Posted on January 25, 2026
54

You have to see where you can pay as little tax as possible though donation exemption, retirement annuity contributions and tax-free savings.

You can probably still taste the mince pies or feel the sand between your toes on the beach, but it is time to put the holiday memories aside and consider that the financial year-end is fast approaching.

Now is the time to take advantage of the 2025/2026 tax exemptions by 27 February 2026, says Mark MacSymon, senior wealth manager at Private Client Holdings. He says that leaving top-ups to the last minute tends to only increase the January administration hangover.

“Getting on top of these efficient tax planning and investment considerations as soon as you are back in office always alleviates pressure later in the month.”

ALSO READ: Tax-free savings account still the best way to save

MacSymon says these include, but are not limited to:

Annual donations tax exemption

“The annual donations tax exemption for individuals is currently R100 000 per year. Any natural person can make the donation. Therefore, if you and your spouse make a donation the annual amount would be increased to R200 000.”

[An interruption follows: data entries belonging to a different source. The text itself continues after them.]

Relaxed structures from a DFT study of interstitial Cu at the coherent twin boundary on (111) in Ge (Fd-3m)

They can include metastable forms, forms that only their symmetry keeps from distorting, and reference structures, such as a clean host or a free molecule. Many lattices were held, and may come from another functional. Learned potentials proposed many of the starting structures, and made any amorphous part.

A periodic cell with the fault and a point defect at one site (1 Cu and 240 Ge atoms, charge +1), relaxed in r2SCAN:
241
Lattice="12.0491 -6.9566 0 0 13.9131 0 0 0 32.8123" pbc="T T T"
Ge 6.024 -3.477 2.439
Ge 10.039 -3.476 2.439
Ge 0 0.002 2.439
Ge 4.018 0.002 2.439
Ge 8.033 0.002 2.437
Ge 2.009 3.481 2.439
Ge 6.024 3.479 2.44
Ge 10.04 3.478 2.439
Ge 0 6.958 2.44
Ge 4.017 6.957 2.437
Ge 8.031 6.958 2.439
Ge 2.008 10.434 2.439
Ge 8.033 -4.636 3.256
Ge 2.01 -1.159 3.251
Ge 6.027 -1.157 3.254
Ge 10.041 -1.157 3.254
Ge 0 2.322 3.251
Ge 4.016 2.32 3.256
Ge 8.033 2.32 3.255
Ge 2.01 5.8 3.254
Ge 6.024 5.799 3.255
Ge 10.04 5.798 3.251
Ge 0 9.277 3.256
Ge 4.018 9.276 3.254
Ge 8.029 -4.636 5.712
Ge 12.048 -4.636 5.706
Ge 2.009 -1.161 5.706
Ge 6.03 -1.157 5.709
Ge 10.037 -1.156 5.709
Ge 4.018 2.321 5.713
Ge 8.032 2.316 5.711
Ge 2.012 5.801 5.709
Ge 6.021 5.799 5.711
Ge 10.039 5.797 5.706
Ge -0.001 9.272 5.712
Ge 4.017 9.27 5.709
Ge 10.043 -5.798 6.52
Ge 4.022 -2.32 6.517
Ge 8.035 -2.318 6.536
Ge 2.005 1.158 6.519
Ge 6.025 1.16 6.536
Ge 10.041 1.161 6.536
Ge 0.001 4.643 6.518
Ge 4.017 4.639 6.536
Ge 8.032 4.638 6.523
Ge 2.009 8.118 6.536
Ge 6.025 8.116 6.536
Ge 0 11.598 6.52
Ge 10.024 -5.781 9.002
Ge 4.078 -2.349 8.993
Ge 8.038 -2.319 9.013
Ge 2.029 1.17 9
Ge 6.026 1.162 9.014
Ge 10.04 1.161 9.014
Ge 4.019 4.637 9.014
Ge 7.997 4.616 9
Ge 0.006 4.702 8.994
Ge 2.01 8.12 9.013
Ge 6.026 8.114 9.014
Ge 0.006 11.571 9.001
Ge 12.046 -4.572 9.821
Ge 10.007 5.778 9.831
Ge 2.068 12.716 9.818
Ge 8.019 -4.631 9.855
Ge 6.042 -1.15 9.852
Ge 10.032 -1.152 9.852
Ge 4.028 2.326 9.856
Ge 8.034 2.31 9.851
Ge 2.024 5.807 9.852
Ge 6.018 5.802 9.851
Ge -0.001 9.26 9.856
Ge 4.018 9.262 9.852
Cu 0.061 0.024 10.689
Ge 12.046 -4.616 12.319
Ge 6.026 -1.16 12.307
Ge 10.04 -1.158 12.307
Ge 4.024 2.324 12.307
Ge 8.03 2.318 12.306
Ge 12.047 2.308 12.307
Ge 2.008 5.799 12.307
Ge 6.022 5.796 12.306
Ge 10.023 5.788 12.322
Ge 4.018 9.274 12.306
Ge 8.022 9.279 12.306
Ge 2.027 12.741 12.318
Ge 6.018 -3.475 13.131
Ge 10.021 -3.475 13.129
Ge 4.026 0.011 13.129
Ge 8.032 0 13.129
Ge 12.048 -0.008 13.131
Ge 2.022 3.481 13.129
Ge 6.029 3.481 13.131
Ge 10.044 3.462 13.13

He adds that if you want to reduce your loan account to a trust using your annual donations tax exemption, it is a good idea to let your accountant know so they can complete the necessary paperwork.

Retirement annuity contributions

Retirement annuity (RA) contributions made before the tax year end may be tax-deductible within the legislative limit, says MacSymon. He explains that contributions to all retirement funds (pension, provident and retirement annuities) are deductible up to 27.5% of the greater of remuneration or taxable income, capped at an annual limit of R350 000.

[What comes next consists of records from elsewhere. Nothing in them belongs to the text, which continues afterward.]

Zn 8.192 8.694 4.462
O 7.079 4.875 4.625
Ga 3.575 7.012 4.618
O 2.174 8.37 4.569
Zn 10.121 10.942 4.725
Ga 0.394 7.958 4.764
O 5.016 2.043 5.04
O 1.26 0.3 5.08
Ga 2.733 10.04 5.162
Zn 6.358 3.347 5.468
O 8.258 7.205 5.671
O 5.024 7.371 5.714
Zn 1.012 4.678 5.869
O 10.02 4.957 5.851
Zn 9.536 3.061 6.099
O 2.353 6.083 6.124
Zn 6.505 6.138 6.08
O 8.875 10.392 6.11
O 5.986 10.828 6.406
Ga 1.178 1.365 6.62
O 0.089 7.949 6.578
O 7.748 2.417 6.737
Zn 4.677 1.316 6.79
Zn 5.307 8.958 6.798
Ga 7.667 0.5 6.94
O 0.442 3.004 6.904
O 5.32 4.468 6.858
O 3.279 9.525 6.888
In 9.447 6.58 7.314
O 2.844 1.16 7.39
Zn 3.684 5.316 7.365
Zn 10.191 9.587 7.373
Zn 1.951 7.702 7.499
O 0.082 0.331 7.689
O 7.582 5.559 7.94
In 6.55 3.686 8.428
O 5.222 2.027 8.537
O 6.183 8.366 8.478
Ga 2.667 10.517 8.479
O 3.41 6.87 8.608
Zn 0.613 3.892 8.686
O 10.668 5.574 8.693
O 9.374 8.41 8.741
O 7.683 0.28 8.758
O 1.459 9.152 8.834
O 2.566 4.159 8.877
Zn 3.313 2.395 9.222
Ga 0.233 0.968 9.421
Zn 4.428 8.331 9.493
Zn 5.771 0.522 9.615
In 6.741 6.521 9.588
O 4.184 10.292 9.639
O 2.036 0.843 9.829
O 10.627 2.628 9.797
In 7.763 9.388 9.853
O 5.326 4.984 10.032
In 3.228 5.605 10.333
In 10.967 8.982 10.309
Zn 8.269 1.41 10.436
O 7.353 3.172 10.418
Ga 10.326 5.952 10.437
O 10.093 10.93 10.363
O 8.482 6.11 10.832
O 0.648 7.121 10.936
O 6.502 8.028 11.021
O 6.939 0.03 11.131
O 4.048 2.201 11.075
O 3.786 7.492 11.248
Zn 5.555 3.456 11.374
O 9.104 8.893 11.527
In 3.359 0.066 11.567
Zn 8.47 4.298 11.628
O 10.507 4.59 11.702
Zn 10.776 2.647 11.754
O 1.605 9.91 11.968
Zn 2.104 8.036 12.113
O 2.49 4.843 12.175
O 9.097 1.651 12.309
Zn 9.471 10.687 12.251
Zn 2.752 2.821 12.412
Ga 5.215 8.032 12.393
Zn 8.212 7.43 12.451
O 4.777 9.814 12.695
O 1.051 1.929 12.968
Zn 0.644 5.46 13.039
Zn 6.448 10.828 12.998
O 5.184 4.064 13.224
O 3.721 1.02 13.485
O 6.479 7.112 13.483
O 8.217 4.144 13.553
O 1.298 7.192 13.651
Zn 1.078 10.908 13.716
O 6.571 1.654 13.842
Ga 8.298 2.32 13.892
Zn 3.569 5.134 13.863
O 9.412 6.705 13.881
O 3.937 7.52 13.85
O 10.235 10.043 13.897
Zn 6.543 5.167 13.954
Zn 10.637 8.146 14.213
O 7.253 9.614 14.318
O 2.954 3.263 14.419
O 10.962 4.336 14.628
Zn 4.04 10.383 14.632
Hf 4.827 2.296 14.705
O 2.205 9.743 14.927
Hf 1.134 2.734 15.005
O 4.52 8.253 15.006
O 9.358 1.567 15.204
Hf 9.299 5.297 15.345
Hf 2.403 7.696 15.402
Hf 8.81 10.382 15.412
Hf 6.653 7.874 15.546
O 1.022 0.881 15.593
O 2.962 5.765 15.624
O 7.286 5.908 15.632
O 4.769 0.74 16.041
O 5.056 3.808 16.089
O 0.52 7.819 16.054
O 8.198 3.78 16.224
O 8.512 8.383 16.181
O 7.562 0.49 16.572
O 10.319 9.989 16.635
O 1.802 3.311 16.844
Hf 1.348 10.319 16.911
O 5.839 9.133 16.951
O 5.426 6.566 17.058
Hf 8.74 2.114 17.246
O 9.777 6.02 17.171
O 2.805 8.73 17.218
Hf 3.344 4.632 17.257
Hf 6.586 4.742 17.392
Hf 10.137 8.018 17.519
Hf 5.851 0.09 17.676
O 1.965 0.73 18.116
O 10.231 3.52 18.095
Hf 4.455 7.929 18.152
O 10.15 1.023 18.305
O 7.241 2.868 18.347
Hf 0.884 2.315 18.548
O 2.998 6.247 18.452
O 4.9 4.27 18.563
O 0.369 9.371 18.656
O 7.656 5.83 18.79
O 8.748 8.658 18.939
O 4.705 9.888 18.943
O 7.467 0.269 19.038
O 5.083 1.492 19.224
O 2.312 3.814 19.231
Hf 9.545 5.124 19.218
O 0.253 6.823 19.317
Hf 9.332 10.603 19.592
O 5.584 7.446 19.835
Hf 4.182 3.223 20.134
Hf 1.807 5.668 20.16
Hf 7.191 1.984 20.335
Hf 7.63 7.669 20.296
O 8.629 3.636 20.408
Hf 1.054 8.782 20.417
O 0.613 1.993 20.538
O 2.378 10.313 20.596
Hf 4.341 10.956 20.561
O 10.925 4.665 20.762
O 2.674 7.552 20.767
O 8.966 1.123 20.858
O 8.956 6.4 20.97
O 5.887 3.401 21.143
O 10.851 10.338 21.069
O 3.328 1.655 21.207
O 3.542 4.966 21.25
O 8.325 9.51 21.301
O 6.142 0.511 21.445
Hf 9.993 2.742 21.594
Hf 4.672 7.35 21.689
Hf 1.569 0.725 21.877
O 4.697 9.426 21.889
O 10.943 7.955 22.074
O 6.692 7.965 22.168
O 1.373 5.879 22.368
Hf 10.178 5.897 22.522
O 5.746 5.863 22.649
O 7.842 2.519 22.694
Hf 6.584 10.019 22.713
O 1.684 3.166 22.926
Hf 9.883 9.847 22.874
O 10.81 1.129 22.969
Hf 6.524 4.048 23.008
O 1.575 9.707 23.03
O 10.277 3.929 23.233
Hf 2.897 4.596 23.181
O 3.583 7.29 23.4
O 8.258 5.462 23.48
Hf 1.552 7.682 23.454
O 4.601 3.452 23.645
O 8.269 10.859 23.576
O 2.361 0.948 23.811
O 8.842 8.225 23.779
Hf 7.09 7.064 24.108
O 5.71 0.582 24.248
Hf 0.501 2.441 24.51
O 10.955 6.712 24.496
O 6.061 8.881 24.513
Hf 7.74 1.478 24.669
O 10.739 9.688 24.784
Hf 4.053 1.848 24.87
Zn 9.113 4.119 24.933
O 2.444 5.654 24.868
O 7.158 3.547 25.003
Hf 1.817 10.401 25.042
O 9.521 2.074 25.14
O 5.587 6.088 25.264
O 2.118 8.379 25.291
Hf 3.895 7.131 25.49
O 2.376 2.915 25.557
Hf 9.836 8.087 25.659
O 3.65 0.002 25.792
O 10.963 4.093 25.754
O 8.168 7.001 25.924
O 0.804 0.882 26.065
Hf 5.548 10.158 26.077
O 7.271 0.364 26.33
Zn 5.883 4.376 26.289
O 5.072 2.587 26.403
Hf 1.07 5.639 26.409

RA’s are only accessible at retirement under normal circumstances and you must buy an annuity with at least a part (minimum of two-thirds) of the accumulated value.

“Contribution amounts must reflect in the product bank account on or before 26 February 2025 for processing on the following day,” MacSymon points out. 

ALSO READ: Saving for retirement? Try these tax-smart retirement planning tips

Tax-free savings account contributions

Tax-free savings accounts (TFSA’s) provide South African investors with a flexible way to save towards a specific goal or supplement their retirement savings.

As TFSA’s are not subject to income or capital gains tax, MacSymon says that they can be a useful instrument to grow savings over the long term.

“The current annual contribution limit is R36 000 but if it is paid by debit order the maximum monthly amount is R3 000, while the lifetime contribution limit is R500 000. You can withdraw from a TFSA at any time and there is no tax on withdrawals,” MacSymon says.

He also points out that while an RA will not form part of your estate, a TFSA will. 

“It is generally considered good practice to use a TFSA to supplement your retirement savings, even if you have not reached your maximum allowable contribution to an RA.”